• TEXT SEGMENT:
*** Block opens ***

In the show there was a lot to like. A new suit block, lean but still with construction to keep it sharp. Trenches came in the cut too. It was both wearable and also CEO pleasing, which is handy, since Christopher Bailey is both chief creative and chief executive officer. These were worn with lace shirts beneath, and lace ties — a styling trick, since those who would want a men’s luxury brand lace shirt can find them just delivered at Gucci.
The knitwear was superlative. A red sweater had a wide funnel collar, while a cashmere short sleeve shirt was one of the nicest pieces seen during LCM. Full marks too for the cashmere joggers, worn with tailoring. “I love joggers,” said Bailey afterwards, backstage. “I wear them a lot at home. But now I can wear them out.”
Like many designers, Bailey took the decision to show women’s pre-collection during men’s. It’s something you get used to these days, but this felt different. The male models padded down the catwalk in sweet patent lace-ups or velvet tassel loafers. No such luck for the female models, who were dressed in aggressive heels, a platform under the sole and a vicious metal stiletto. This is menswear — why can’t they relax, wear flats? As the show went on, the disparity became unbearable. One model was in a long dress that hobbled and slowed her walk. The next male model, breezing along in tailored trousers and slip-on loafers, almost caught her up. It snapped away from the fantasy of the show and put the focus on reality: was she OK? Hardly any of my female friends wear heels. They run their own businesses, have successful careers. I have three sisters, three young nieces. How else am I meant to react to these heels than with anger?

*** Block closes ***

According to the menswear show review, what kind of collar did the red sweater have?

• RECORDED DATA:
*** Block opens ***

## Pb2Al3MnY3 in P-62m
MACE-MPA-0 (machine-learned potential) results
G_Hill: 38.76 GPa
E_VRH: 97.94 GPa
elastic stiffness coefficient c11: 104.0 GPa
elastic stiffness coefficient c12: 52.42 GPa
elastic stiffness coefficient c13: 44.41 GPa
elastic stiffness coefficient c33: 132.1 GPa

## SnSi5Ge6 in P3m1
PET-OMat-S (machine-learned potential) results
G_Hill: 44.17 GPa
E_VRH: 108.1 GPa
elastic stiffness coefficient c11: 124.8 GPa
elastic stiffness coefficient c12: 38.90 GPa
elastic stiffness coefficient c13: 26.72 GPa
elastic stiffness coefficient c33: 152.3 GPa

## ordered Mg0.5Cd0.5BeTe2 in P3m1
N12 results
G_Hill: 18.38 GPa
E_VRH: 47.98 GPa
elastic stiffness coefficient c11: 65.77 GPa
elastic stiffness coefficient c12: 24.72 GPa
elastic stiffness coefficient c13: 23.74 GPa

## Ni3SrO4 in Pm-3n
CHGNet 0.3.0 (machine-learned potential) results
G_Hill: 51.04 GPa
E_VRH: 136.0 GPa
elastic stiffness coefficient c11: 218.0 GPa
elastic stiffness coefficient c12: 93.96 GPa
elastic stiffness coefficient c44: 44.79 GPa
Hill-averaged Poisson ratio: 0.333

## SnZn2Se4 in I-4
MACE-MPA-0 (machine-learned potential) results
G_Hill: 19.58 GPa
E_VRH: 49.30 GPa
elastic stiffness coefficient c11: 48.38 GPa
elastic stiffness coefficient c12: 26.98 GPa
elastic stiffness coefficient c13: 25.69 GPa
elastic stiffness coefficient c33: 53.05 GPa

## Hf3Zr2SSe9 in P3m1
PET-OMat-S+D3(BJ) (machine-learned potential) results
G_Hill: 28.29 GPa
E_VRH: 68.74 GPa
elastic stiffness coefficient c11: 118.6 GPa
elastic stiffness coefficient c12: 26.56 GPa
elastic stiffness coefficient c13: 12.85 GPa
elastic stiffness coefficient c33: 52.14 GPa

## SeO2 in Fm-3m
MACE-MPA-0+D3(BJ) (machine-learned potential) results
G_Hill: 33.16 GPa
E_VRH: 92.60 GPa
energy relative to the P1 phase: 665.1 meV atom⁻¹
Hill-averaged Poisson ratio: 0.396
isotropic aggregate V_P: 5.961 km s⁻¹
speed of sound (shear waves, polycrystal): 2.469 km s⁻¹

## ordered CdS0.25Se0.5Te0.25 in I-42m
PET-MAD-S 1.6 (machine-learned potential) results
G_Hill: 14.53 GPa
E_VRH: 39.53 GPa
elastic stiffness coefficient c11: 58.18 GPa
elastic stiffness coefficient c12: 41.55 GPa
elastic stiffness coefficient c13: 41.70 GPa
elastic stiffness coefficient c33: 58.30 GPa

## RaP2O6 in P-31m, cell parameters taken from RaAs2O6
DFT-PBEsol results
G_Hill: 56.75 GPa
E_VRH: 133.3 GPa
elastic stiffness coefficient c11: 195.2 GPa
elastic stiffness coefficient c12: 31.46 GPa
elastic stiffness coefficient c13: 11.91 GPa

## InSbS3 in P3m1
MACE-MPA-0+D3(BJ) (machine-learned potential) results
G_Hill: 14.41 GPa
E_VRH: 38.17 GPa
elastic stiffness coefficient c11: 81.34 GPa
elastic stiffness coefficient c12: 44.59 GPa
elastic stiffness coefficient c13: 19.65 GPa
elastic stiffness coefficient c33: 36.29 GPa

## Rb2Hg3Ti2S8 in P-1
PET-MAD-S 1.6 (machine-learned potential) results
G_Hill: 5.55 GPa
E_VRH: 14.99 GPa
Hill-averaged Poisson ratio: 0.350
isotropic aggregate V_P: 2.328 km s⁻¹
speed of sound (shear waves, polycrystal): 1.119 km s⁻¹
θ_D from the mean sound velocity: 123.2 K

## chalcopyrite-type CuPN2
PET-OMAD-S (machine-learned potential) results
G_Hill: 97.52 GPa
E_VRH: 254.7 GPa
elastic stiffness coefficient c11: 299.8 GPa
elastic stiffness coefficient c12: 165.7 GPa
elastic stiffness coefficient c13: 175.2 GPa
elastic stiffness coefficient c33: 338.9 GPa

1. TiIrO4 in I-4m2, (100) surface plane, t_film = 3.9 Å: PBE surface energy γ 0.53 J/m²
2. LuScSbBi in R3m, (11-20) surface plane, t_film = 8.6 Å: LDA (remark: doubtful: it includes the strain energy of another functional's geometry) surface energy γ 1.18 J/m²
3. FeB-type TiSi in Pnma, (100) surface, 9.7 Å film: PBEsol surface energy γ 2.60 J/m²
4. Pb3SSe2 in Immm, (001) surface, 12.8 Å film: r2SCAN surface energy γ 0.33 J/m²
5. rutile SnO2 in P4_2/mnm, (001) surface plane, t_film = 9.7 Å: SevenNet-l3i5 (machine-learned potential) surface energy γ 1.73 J/m²
6. CsTlP2S6 in Imm2, (100) surface, 7.1 Å film: PET-OMat-S (machine-learned potential) surface energy γ 0.05 J/m²
7. ZrWC in P3m1, (11-20) surface plane, t_film = 6.3 Å: r2SCAN (remark: doubtful: it includes the strain energy of another functional's geometry) surface energy γ 2.80 J/m²
8. 4H-Ag in P6_3/mmc, (0001) surface plane, t_film = 7.1 Å: LDA (VWN) (remark: doubtful: it includes the strain energy of another functional's geometry) surface energy γ 1.13 J/m²; vs experimental value: Ag (Fm-3m): mean surface energy 1.14 J/m²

Calculated properties

compound & symmetry & case & functional & remark & result & experiment \\
\hline
AlPt2 & Pnma & - & HSE06 & doubtful: it includes the strain energy of another functional's geometry & heat of formation -1.0 eV atom⁻¹ & AlPt2 (Pmma): formation enthalpy -264 kJ/mol (quoted from the de Boer 1988 and Pretorius 1991 compilations) \\
Au4Ti(100) & I4/m & 6.5 Å thin film & r2SCAN & - & calculated band gap 0.0 eV & - \\
PbBrI(001) & Pnma & 10.6 Å thin film & PBEsol+D3(BJ) & - & conduction band minimum below the vacuum level 4.0 eV & - \\
CaSr5Se6 & P-62m & - & r2SCAN & - & electron band mass 0.54 m_0 & - \\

Simulation summary

formula & symmetry & theory & result \\
\hline
C8H10Br3Cu2NO2 & P-1 & HSE06 hybrid DFT & computed bandgap 1.38 eV \\
PbUNbO$_6$ & P$\bar{3}$1c & r2SCAN+U & effective density of states in the valence band at room temperature 1.8e+20 per cm³; VB1–VB2 splitting in the spin channel of the VBM 0.00 eV; separation of the valence-band edges of the two spin channels 0.48 eV \\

Computed values

compound, method, cell volume per atom [A^3/atom], lab value
β-NaFeO2-type ZnGeN2, HSE06 hybrid DFT, 11.4, volume 11.40 Å³/atom (diffraction)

DFT results

| Crystal | Symmetry | System | Theory | Result |
|---|---|---|---|---|
| tetragonal Cs2PtI2Cl4 | I4/mmm | - | r²SCAN+rVV10 | net spin moment 0.0 Bohr magnetons per atom |
| hexagonal HfMoSi | P-62m | - | DFT-r2SCAN | atomic volume 16 Å3/atom |
| cubic RaPbSe2 | Fm-3m | - | optB86b-vdW | net spin moment 0.0 Bohr magnetons per atom |
| hexagonal Cs2KCd3 | P6_3/mmc | - | DFT-r2SCAN | E_f 0.0 eV/atom |
| tetragonal rubidium niobate | P4bm | - | r²SCAN+rVV10 | modulus of rigidity (G) 36 GPa; tensile modulus 97 GPa |
| rhombohedral NbVCl6 | R3 | - | r²SCAN+U+rVV10 | computed band gap Eg 0.5 eV |
| monoclinic Rb2Sn2BrF5 | Cm | - | DFT-HSE06 | net spin moment 0.0 Bohr magnetons per atom |
| tetragonal Mn4GeSe2 | I4/mmm | - | DFT-r2SCAN | atomic volume 22 Å3/atom |
| monoclinic LaLu3S6 | P2_1/m | - | DFT-r2SCAN | E_f -2.4 eV/atom |
| tetragonal potassium tetrabromoplatinate(II) | P4/mmm | compare: mixture | LDA against the same mixture | formation energy with respect to competing phases (LDA) 45 meV atom⁻¹ |
| rhombohedral NaCu4S4 | R-3m | - | DFT-r2SCAN | atomic volume 17 Å3/atom |
| TlInTeSe | Ima2 | - | rev-vdW-DF2 | E_f -0.4 eV/atom |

*** Block closes ***

• REPLY TO THE EXERCISE:
A wide funnel collar.